Reply to  Willis Eschenbach
February 24, 2017 5:13 pm
Leonard Lane
Reply to  Willis Eschenbach
February 24, 2017 5:23 pm

Willis, I cannot see the logic of the arguments either. One example.
“The finding is important because it provides the first hard proof for the “chaotic solar system,” a theory proposed in 1989 to account for small variations in the present conditions of the solar system.”
I read a lot of hand waving and speculation, but no structure where the chaotic hypothesis could be tested.
Also the regular, repetitive sediment layers would suggest some regular and perhaps predictable cyclical process.
Another study.

Don K
Reply to  Leonard Lane
February 24, 2017 11:39 pm

I’m with you Lance. Mars is small and quite far away. Venus is closer and larger. Jupiter is further away, but MUCH larger.

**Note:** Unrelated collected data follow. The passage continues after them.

Ga 4.48 11.554 6.394
O 1.696 3.453 6.484
In 1.513 10.303 6.467
O 12.157 4.317 6.627
Ga 0.975 5.163 6.576
O 9.147 10.267 6.742
O 7.271 7.886 6.926
Ga 10.54 8.997 6.921
O 12.355 9.095 7.027
O 5.075 13.098 7.145
O 7.997 4.57 7.234
O 12.888 1.373 7.502
O 0.166 6.564 7.46
O 10.896 12.756 7.456
O 3.554 10.38 7.61
O 5.358 5.032 7.731
Ga 4.676 8.827 7.718
O 7.776 12.588 7.745
O 0.802 11.701 7.812
In 8.536 6.374 7.947
Ga 7.76 9.429 7.907
Ga 1.182 2.426 7.974
In 6.396 3.272 8.104
O 9.51 8.189 8.295
Ga 9.471 11.807 8.334
Ga 11.752 4.27 8.384
O 6.035 9.865 8.4
Ga 4.111 0.654 8.588
Ga 11.428 0.983 8.633
O 2.524 1.436 8.561
O 1.591 9.059 8.585
O 4.375 7.366 8.696
O 3.283 3.938 8.843
O 2.797 5.025 8.785
O 10.124 5.127 8.808
Ga 0.189 7.861 8.751
O 8.081 2.375 8.887
O 10.93 2.678 8.969
O 0.385 3.874 8.962
O 10.937 10.556 8.972
O 5.519 1.628 9.292
Ga 2.546 10.678 9.256
Ga 9.34 3.519 9.361
O 8.507 10.381 9.358
In 7.394 0.525 9.505
Ga 5.475 5.931 9.451
In 12.729 11.341 9.463
O 7.265 6.649 9.658
Ga 10.231 9.056 9.815
O 3.719 12.311 9.816
O 9.438 13.078 9.819
O 11.871 8.176 9.915
O 5.967 4.135 10.076
O 12.075 0.093 10.154
O 1.033 6.793 10.165
In 2.952 7.701 10.203
O 3.667 9.674 10.337
In 5.428 10.626 10.292
O 1.277 10.984 10.612
O 6.694 12.146 10.793
In 0.792 4.722 10.86
O 4.352 6.314 10.923
Ga 5.539 2.685 11.138
O 11.754 5.373 11.147
O 9.209 3.637 11.193
Ga 7.822 7.307 11.28
O 9.216 8.583 11.306
Ga 10.605 12.93 11.26
O 2.755 4.03 11.399
O 6.565 9.342 11.53
In 8.307 10.634 11.486
Ga 3.474 12.995 11.571
O 7.006 1.479 11.673
O 4.091 1.641 11.655
In 12.452 7.329 11.749
O 10.316 11.224 11.882
Ga 10.237 4.947 12.026
O 0.526 3.019 12.137
Ga 1.439 9.907 12.149
Ga 4.059 5.054 12.156
O 2.347 8.301 12.183
Ga 8.581 2.263 12.285
O 12.809 9.373 12.344
Ga 2.345 2.452 12.356
O 1.992 0.549 12.467
O 10.022 1.112 12.476
O 8.905 6.168 12.478
O 6.507 6.914 12.576
O 4.667 11.93 12.551
Ga 6.358 12.907 12.628
O 5.427 3.975 12.732
O 0.667 5.88 12.748

A periodic cell (Ga48In24O110, charge -1, net moment 1 μB), relaxed in r2SCAN:
182
Lattice="13.1128 0 0 0 13.1128 0 0 0 13.1128" pbc="T T T"
Ga 6.204 8.607 0.05
O 7.752 11.803 0.053
O 12.497 12.595 0.051
O 2.012 11.044 0.343
Ga 2.046 6.963 0.365
In 11.709 10.699 0.381
In 7.068 5.067 0.465
O 8.245 3.322 0.628
In 12.935 3.974 0.647
O 10.851 4.199 0.599
O 11.416 7.212 0.596
O 3.444 5.819 0.662
Ga 1.144 12.686 0.716
In 9.414 7.768 0.848
O 7.762 9.035 0.932
O 3.02 2.778 0.981
In 11.29 0.992 1.079
O 5.813 0.714 1.163
O 4.756 8.79 1.15
In 3.957 10.946 1.341
O 10.208 9.806 1.467
Ga 4.156 1.468 1.633
O 1.062 7.822 1.629
O 13.001 2.074 1.68
In 8.463 10.958 1.815
Ga 9.553 3.926 1.977
Ga 12.564 6.974 1.995
O 3.307 12.993 2.005
In 3.84 4.4 2.183
O 8.239 5.338 2.224
O 5.598 5.744 2.247
O 13.09 5.248 2.296
O 10.147 2.221 2.423
O 10.813 12.476 2.362
Ga 4.862 7.54 2.546
O 12.621 10.213 2.466
O 5.768 11.25 2.548
O 0.641 12.788 2.559
O 8.193 12.921 2.569
Ga 6.409 13.03 2.752
O 9.807 7.768 2.926
O 4.724 2.63 3.004
O 2.838 10.422 3.037
In 1.269 9.113 3.217
Ga 11.029 9.207 3.16
O 3.265 7.268 3.34
Ga 0.187 1.496 3.444
Ga 12.228 11.797 3.48
Ga 6.845 5.221 3.619
O 2.431 4.093 3.697
O 10.297 4.833 3.731
O 12.355 7.858 3.657
In 9.737 0.695 3.786
Ga 0.713 4.666 3.831
O 6.06 8.348 3.756
O 8.089 10.22 3.796
In 2.343 12.359 3.799
Ga 6.25 10.18 3.995
O 12.831 3.164 4.249
O 7.109 3.477 4.2
Ga 9.53 6.5 4.175
O 12.015 0.435 4.434
O 5.93 0.525 4.435
O 1.831 1.304 4.417
O 10.787 10.549 4.455
Ga 5.666 2.353 4.647
O 7.845 6.266 4.8
Ga 11.191 3.658 4.893
O 5.41 5.783 4.929
O 0.319 11.34 4.989
Ga 2.605 2.832 5.069
Ga 3.209 7.489 5.146
Ga 9.099 11.042 5.065
O 0.754 5.865 5.158
O 1.702 8.572 5.227
O 10.039 2.279 5.256
O 8.624 12.787 5.287
Ga 6.337 7.378 5.411
O 6.015 11.081 5.599
O 2.832 11.716 5.645
O 4.321 3.158 5.727
O 10.207 7.378 5.745
In 12.256 6.925 5.75
In 8.357 3.169 5.859
O 4.696 8.311 5.96
Ga 6.877 13.072 6.203
O 11.454 4.771 6.315
O 3.061 6.046 6.275
In 12.746 12.784 6.326
O 6.75 1.951 6.428
Ga 4.534 4.963 6.362
Ga 4.417 11.479 6.439
O 1.607 3.498 6.501
In 1.44 10.142 6.501
O 9.136 10.238 6.758
Ga 1.459 5.338 6.894
Ga 10.472 8.905 6.877
O 7.285 7.848 6.95
O 12.283 8.706 6.986
O 5.019 13.009 7.229
O 12.99 1.31 7.523
O 8.282 4.337 7.495
O 10.92 12.779 7.454
O 3.545 10.279 7.623
O 5.774 5.114 7.692
O 13.093 6.226 7.706
Ga 4.712 8.771 7.743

If planets affect Earth’s climate, Mars seems a strange candidate for the primary driver. And its orbital period — 687 days — seems not a very tidy multiple of the Earth’s 365 days. Where’s the “resonance”?. What we seem to have here is evidence of sorts for 1.2/2.4 million year (?) climate cycles in the Cretaceous. I’m fine with that. There’s abundant evidence today and in the geologic record for cyclic phenomena with periods of hundreds of thousands or millions of years. But the rest of this stuff seems to me to fall between Immanuel Velikovsky (“Worlds in Collision”) and the religious tracts produced by interpreters of the climate models. At least the climate models make sense even if they don’t seem to work very well.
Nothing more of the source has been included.